2019-04-29

Cato: Criminal Obstruction vs. Impeachable Obstruction

Earlier this month, the effort to impeach President Trump looked like a #Resistance fantasy. The release of the Mueller Report seems to have shifted the debate dramatically. This week, Democratic presidential contenders Sen. Kamala Harris and Sen. Elizabeth Warren called on the House to impeach Trump for obstruction of justice.

Is obstruction of justice an impeachable offense? Yes. It’s one of the few offenses where we have presidential precedent. Obstruction charges played a central role in two of the three serious presidential impeachment cases in American history, forming the basis for Article I of the charges against Richard Nixon, and Article II  against Bill Clinton.

Should President Trump be impeached for obstruction of justice? I’m not going to answer that question here; like the cagey Mayor Pete, I’m “going to leave it to the House and Senate to figure that out.” Instead, I want to stress something that should be obvious, but tends to get lost amid the statutory exegesis in Mueller Vol. II: whether the president is guilty of criminal obstruction and whether he’s guilty of impeachable obstruction are different questions.

Summing up Article I of the case against Nixon, the 1974 House Judiciary Committee report explained that:

"President Nixon’s actions…. were contrary to his trust as President and unmindful of the solemn duties of his high office. It was this serious violation of Richard M. Nixon’s constitutional obligations as president, and not the fact that violations of Federal criminal statutes occurred, that lies at the heart of Article I [emphasis added]."

The Judiciary Committee report on the Clinton impeachment echoed that analysis a quarter-century later: “the actions of President Clinton do not have to rise to the level of violating the federal statute regarding obstruction of justice in order to justify impeachment.”

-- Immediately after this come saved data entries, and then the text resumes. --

Se -0.018 4.244 7.554
Se 14.82 4.201 7.564
Se 0.008 10.648 7.551
Se 3.698 10.695 7.639
Se 11.061 10.678 7.6
Se -5.566 13.833 7.555
Se 1.885 13.825 7.584
Se 7.371 10.813 7.726
Se 9.122 13.811 7.84
Se 5.638 13.844 7.874
Pt 9.2 3.223 8.719
Pt 12.837 3.224 8.69
Pt 0.145 0.036 8.8
Pt 3.744 0.011 8.795
Pt 7.39 0.004 8.808
Pt 11.038 0.015 8.799
Pt 1.908 3.216 8.803
Pt 5.547 3.214 8.762
Pt -0.003 6.386 8.847
Pt 3.691 6.406 8.828
Pt 7.373 6.416 8.793
Pt 11.052 6.406 8.763
Pt 14.767 6.368 8.817
Pt -5.53 9.576 8.837
Pt -1.848 9.579 8.837
Pt -3.685 12.779 8.829
Pt -0.003 12.784 8.849
Pt 14.659 0.063 8.873
Pt -1.816 3.181 8.932
Pt 1.836 9.591 8.879
Pt 5.523 9.602 8.921
Pt 9.236 9.599 8.9
Pt -7.37 12.775 8.95
Pt 3.683 12.794 8.99
Pt 7.386 12.736 9.3
Se 11.035 2.18 10.013
Se 3.741 2.136 10.088
Se 7.387 2.154 10.064
Se 5.547 5.327 10.097
Se 9.219 5.33 10.055
Se 12.882 5.297 10.053
Se -3.694 8.501 10.125
Se 11.093 8.491 10.135
Se -1.853 11.715 10.136
Se -3.675 14.906 10.139
Se -0.016 14.917 10.15
Se -7.31 14.976 10.144
Se 0.07 2.152 10.246
Se -1.852 5.34 10.157
Se 1.857 5.335 10.152
Se -0.016 8.511 10.153
Se 3.679 8.503 10.174
Se 7.386 8.497 10.174
Se -5.485 11.695 10.165
Se 1.792 11.711 10.202
Se 3.624 15.005 10.179
Hf 16.662 0.029 10.431
Se 5.434 11.622 10.37
Se 9.353 11.617 10.351
Se 14.977 2.073 10.471
Se 7.375 13.903 11.674

A slab (HfPt25Se50, charge -2), relaxed in r2SCAN+rVV10:
76
Lattice="18.4222 0 0 -9.2111 15.9541 0 0 0 19" pbc="T T F"
Se 12.598 1.233 7.843
Se 0.295 4.436 7.843
Se 9.218 13.482 7.841
Se 5.497 1.09 7.935
Se 9.161 1.059 7.923
Se 7.323 4.27 7.889
Se 9.224 7.403 7.889
Se 12.891 7.412 7.933
Se 1.862 7.498 7.923
Se 5.561 7.482 7.89
Se -3.682 10.623 7.917
Se 11.086 10.599 7.923
Se 0.015 10.65 7.917
Se 3.721 10.654 7.935
Se -1.857 13.838 7.918
Se 3.641 4.227 7.972
Se 11.102 4.236 7.97
Se -1.838 7.434 7.956
Se 7.364 10.691 7.971
Se -5.542 13.835 7.958
Se 1.855 13.842 7.957
Se 1.726 1.097 8.153
Se 14.772 4.142 8.151
Se 5.613 13.916 8.151
Se 16.587 1.069 8.299
Pt 9.172 3.193 9.222
Pt 3.704 6.42 9.223
Pt 7.369 6.385 9.228
Pt 9.232 9.541 9.223
Pt -1.832 9.584 9.248
Pt -3.683 12.756 9.249
Pt -0.009 12.772 9.248
Pt 3.684 -0.001 9.307
Pt 7.329 0.003 9.255
Pt 10.986 0.005 9.291
Pt 5.513 3.203 9.271
Pt -3.68 6.387 9.304
Pt 0.036 6.445 9.29
Pt 11.054 6.369 9.269
Pt -5.505 9.541 9.255
Pt 1.863 9.613 9.255
Pt 5.542 9.583 9.271
Pt -7.335 12.706 9.291
Pt 3.683 12.77 9.305
Pt 12.831 3.184 9.411
Pt 1.865 3.257 9.413
Pt 7.413 12.714 9.413
Pt 14.556 0.012 9.478
Pt -1.741 3.351 9.48
Pt 9.299 15.795 9.484
Se 7.36 2.127 10.574
Se 10.92 2.126 10.619
Se 5.527 5.348 10.566
Se 9.19 5.308 10.565
Se 1.904 5.441 10.621
Se -3.652 8.527 10.599
Se 3.686 8.523 10.575
Se 7.392 8.499 10.565
Se 11.063 8.505 10.574
Se 0.012 8.579 10.606
Se 9.284 11.588 10.621
Se -5.474 11.659 10.607
Se -1.841 11.704 10.567
Se 1.815 11.724 10.599
Se -3.686 14.86 10.6
Se -0.062 14.872 10.606
Se 3.722 2.113 10.668
Se 12.894 5.364 10.666
Se -1.806 5.46 10.655
Se 5.493 11.679 10.667
Se -7.266 14.793 10.657
Se 3.551 14.858 10.654
Hf 16.581 1.066 10.859
Se 14.091 1.833 11.152
Se 0.064 2.845 11.159
Se 7.955 14.48 11.155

The standards are different because impeachment and the criminal law serve distinct ends and have very different consequences. “The purpose of impeachment is not personal punishment,” the Judiciary Committee emphasized in its 1974 staff report on “Constitutional Grounds for Presidential Impeachment”; instead, impeachment’s function “is primarily to maintain constitutional government.” And where the criminal law deprives the convicted party of liberty, a successful impeachment mainly puts him out of a job.